I used to say that I hate Easter all the time, but I am beginning to get over it.
My grandmother died on Easter. That was pretty bad, but the kind of thing that you can get past.
My mother died on Easter. That, for some time, has been impossible to get over.
Easter, the queen of Christian holidays, became overshadowed by the death of my mom. It wasn’t a surprise, she was sick. On Good Friday, appropriately enough, we gathered around for last rites, and goodbye. She wasn’t really with us, if you know what I mean.
Then, on Easter morning, just around sunrise, the phone awakened me. I knew what it was. Before I could get to the phone, I heard my dad’s voice on the answering machine telling me to give him a call. His voice was shaky. His voice was never shaky. I know that I called him back and had him tell me the news, although I can’t really recall it.
What I do recall, is losing my mind for a few moments. Here is what I said, to everyone and no one.
“Oh this is great….they got to the tomb where Jesus was, and Jesus wasn’t there. You knew who was there? My mother!” Odd, I know. Understand that it was said loudly, angrily. I lost a bit of myself that day, and it is taking a long time to get it all back. I am aware that I have been holding onto the bitterness, as a foolish way of keeping her present with me.
I don’t think of the date when I remember the day she died. She died on Easter.

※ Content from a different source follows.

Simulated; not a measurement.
{"formula": "C12H12F6N2O4Si", "space_group": "P2_1/c", "property": "electric field gradients and quadrupole couplings", "method": {"name": "r²SCAN+rVV10", "program": "dft", "known_error": "In our tests on 74 crystals, 83 quadrupole couplings of various elements lay typically 10% from the measured ones, and within 25% four times in five, though small ones can be far off."}, "notes": ["The gradients are for atoms at rest. Vzz is the tensor's principal value of largest size. A coupling is the size of eQVzz/h, for the isotope's tabulated quadrupole moment Q (Stone, IAEA, INDC(NDS)-0833, 2021). A site's number counts its element's sites in the structure's order.", "Our tests had no ²H, and no ¹⁴N in a molecule. Where water or a CH₃, NH₃ or NH₄ group turns, a measured coupling is an average, and can be far smaller.", "The remaining notes are on the crystal's structure and ground state.", "In a crystal of molecules, the gap in r²SCAN+rVV10 was typically 35 to 45% narrower than by G₀W₀ in our tests."], "caution": "Some of these results are doubtful; see the notes after them.", "values": {"sites": {"N": {"Vzz_1e21_V_per_m2": 1.95, "asymmetry": 0.66, "Vzz_axis": "at 85° to the line to its nearest atom, an H", "isotope": "14N", "quadrupole_coupling_size_MHz": 0.964, "highest_NQR_line_MHz": 0.882}, "H1": {"Vzz_1e21_V_per_m2": 2.49, "asymmetry": 0.12, "isotope": "2H", "quadrupole_coupling_size_MHz": 0.172, "highest_NQR_line_MHz": 0.134}, "H2": {"Vzz_1e21_V_per_m2": 2.61, "asymmetry": 0.12, "isotope": "2H", "quadrupole_coupling_size_MHz": 0.181, "highest_NQR_line_MHz": 0.141}, "H3": {"Vzz_1e21_V_per_m2": 2.73, "asymmetry": 0.02, "isotope": "2H", "quadrupole_coupling_size_MHz": 0.189, "highest_NQR_line_MHz": 0.143}, "H4": {"Vzz_1e21_V_per_m2": 2.77, "asymmetry": 0.08, "isotope": "2H", "quadrupole_coupling_size_MHz": 0.192, "highest_NQR_line_MHz": 0.148}, "H5": {"Vzz_1e21_V_per_m2": 2.7, "asymmetry": 0.03, "isotope": "2H", "quadrupole_coupling_size_MHz": 0.186, "highest_NQR_line_MHz": 0.141}, "H6": {"Vzz_1e21_V_per_m2": 2.74, "asymmetry": 0.05, "isotope": "2H", "quadrupole_coupling_size_MHz": 0.189, "highest_NQR_line_MHz": 0.144}, "Si": {"Vzz_1e21_V_per_m2": 1.48, "asymmetry": 0.95}, "C1": {"Vzz_1e21_V_per_m2": 3.19, "asymmetry": 0.74}, "C2": {"Vzz_1e21_V_per_m2": -2.64, "asymmetry": 0.61}, "C3": {"Vzz_1e21_V_per_m2": -3.76, "asymmetry": 0.86}, "C4": {"Vzz_1e21_V_per_m2": 4.46, "asymmetry": 0.12}, "C5": {"Vzz_1e21_V_per_m2": 3.69, "asymmetry": 0.28}, "C6": {"Vzz_1e21_V_per_m2": 3.6, "asymmetry": 0.3}, "O1": {"Vzz_1e21_V_per_m2": -14.7, "asymmetry": 0.02, "isotope": "17O", "quadrupole_coupling_size_MHz": 9.12, "highest_NQR_line_MHz": 2.73}, "O2": {"Vzz_1e21_V_per_m2": 12.7, "asymmetry": 0.26, "isotope": "17O", "quadrupole_coupling_size_MHz": 7.86, "highest_NQR_line_MHz": 2.33}, "F1": {"Vzz_1e21_V_per_m2": 11.5, "asymmetry": 0.23}, "F2": {"Vzz_1e21_V_per_m2": 11.9, "asymmetry": 0.15}, "F3": {"Vzz_1e21_V_per_m2": 11.7, "asymmetry": 0.03}}}, "structure": {"cell": {"a": 9.161, "b": 7.715, "c": 12.83, "beta": 131.4}, "sites": [["N", "4e", 0.2538, 0.1834, 0.3582], ["H", "4e", 0.1201, 0.1425, 0.2663], ["H", "4e", 0.1558, 0.648, 0.0744], ["H", "4e", 0.237, 0.6958, 0.3109], ["H", "4e", 0.2968, 0.1777, 0.7442], ["H", "4e", 0.3618, 0.5923, 0.5414], ["H", "4e", 0.4489, 0.6173, 0.7997], ["Si", "2a", 0, 0, 0], ["C", "4e", 0.1773, 0.0033, 0.4675], ["C", "4e", 0.3156, 0.1242, 0.4801], ["C", "4e", 0.3628, 0.2168, 0.848], ["C", "4e", 0.3828, 0.7293, 0.4051], ["C", "4e", 0.4514, 0.6713, 0.5332], ["C", "4e", 0.499, 0.1681, 0.6022], ["O", "4e", 0.0235, 0.5351, 0.8548], ["O", "4e", 0.2453, 0.5566, 0.0885], ["F", "4e", 0.0424, 0.701, 0.5735], ["F", "4e", 0.0428, 0.5813, 0.3997], ["F", "4e", 0.2374, 0.0483, 0.1229]], "relaxed_in": "r²SCAN+rVV10", "starting_structure": "a measured one from the Crystallography Open Database"}, "ground_state": {"method": "r²SCAN+rVV10", "program": "dft", "energy_above_hull_meV_per_atom": 172, "magnetic_order": "none"}, "notes_on_the_results": {"notes": ["By Löwdin's projections, N's p orbital along the axis of Vzz holds 1.19 electrons, and the two across it 1.35 each on average. These counts move charge from anions to cations, so they compare only between sites with like neighbours, and to about 0.03 electron. In our tests an imbalance of under 0.2 electron followed the gradient poorly.", "Where the asymmetry is near 1, Vzz's sign and axis say little.", "The remaining notes are on the crystal's structure and ground state.", "Its volume ends 6% smaller than in the measured structure from which it began. The calculation leaves out thermal and zero-point expansion."]}, "run_times": {"this_property": ["r²SCAN+rVV10 single point with electric field gradients (74 atoms, 75 k-points): 31 s on 16 vCPUs (Intel Xeon).", "r²SCAN+rVV10 single point (74 atoms, 75 k-points): 31 s on 16 vCPUs (AMD EPYC).", "Together these used 17 vCPU-minutes."]}}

Some years later, I lost my dad. I know the date for this, March 31. The day of his memorial service was the anniversary date of my mom’s death, it was not on Easter.
Today, I am thinking forward about their passing; Easter is right around the corner.
That’s when I discovered how “special” this year will be. March 31 is Easter. The day I lost them both. The day my three brothers and three sisters lost them both, and gave up a little too much of the glue that held us together. I am ashamed of my part in this; we were raised to be there for each other.
I am bracing myself for another sad Easter Sunday. Double barreled. Both Mom and dad.
Something else is happening though, and I can feel it. As I begin to try to brace myself for a dose of pending desperation, I am aware that I need help…and I can feel hope slipping in, to the extent that I allow it.
Long ago, they referred to the early Christians as “The Easter People”. The empty tomb is the thing that defines Christians. The resurrection of Jesus; which for us is the hope of life eternal.
Perhaps it is the passage of time that is helping. More likely it is the fact that I am reaching out for help, to the only source that can provide it. I find that I cannot hold onto the anger, and sense of loss, as the hope trickles in. It’s like there is only so much room for feelings, and I am letting the good force the bad out.
On Good Friday, at the foot of the cross, they must have all felt the way that I have for so long. Lost, angry orphaned. But then…Easter! He is not dead, He is risen.
And so are they, mom and dad; and on this Easter I will imagine them together in a special way.
This hopeful promise has always been there for me, and I turned my back to it.
This year, I am going to focus on thanks. Thanks to my parents and thanks to the risen Lord that gives me hope.
As I finish these words, my thoughts go to the words of one of my mothers favorite hymns. It’s called O Sacred Head, Now Wounded.
What language shall I borrow to thank Thee, dearest friend,
For this Thy dying sorrow, Thy pity without end?
O make me Thine forever, and should I fainting be,
Lord, let me never, never outlive my love to Thee.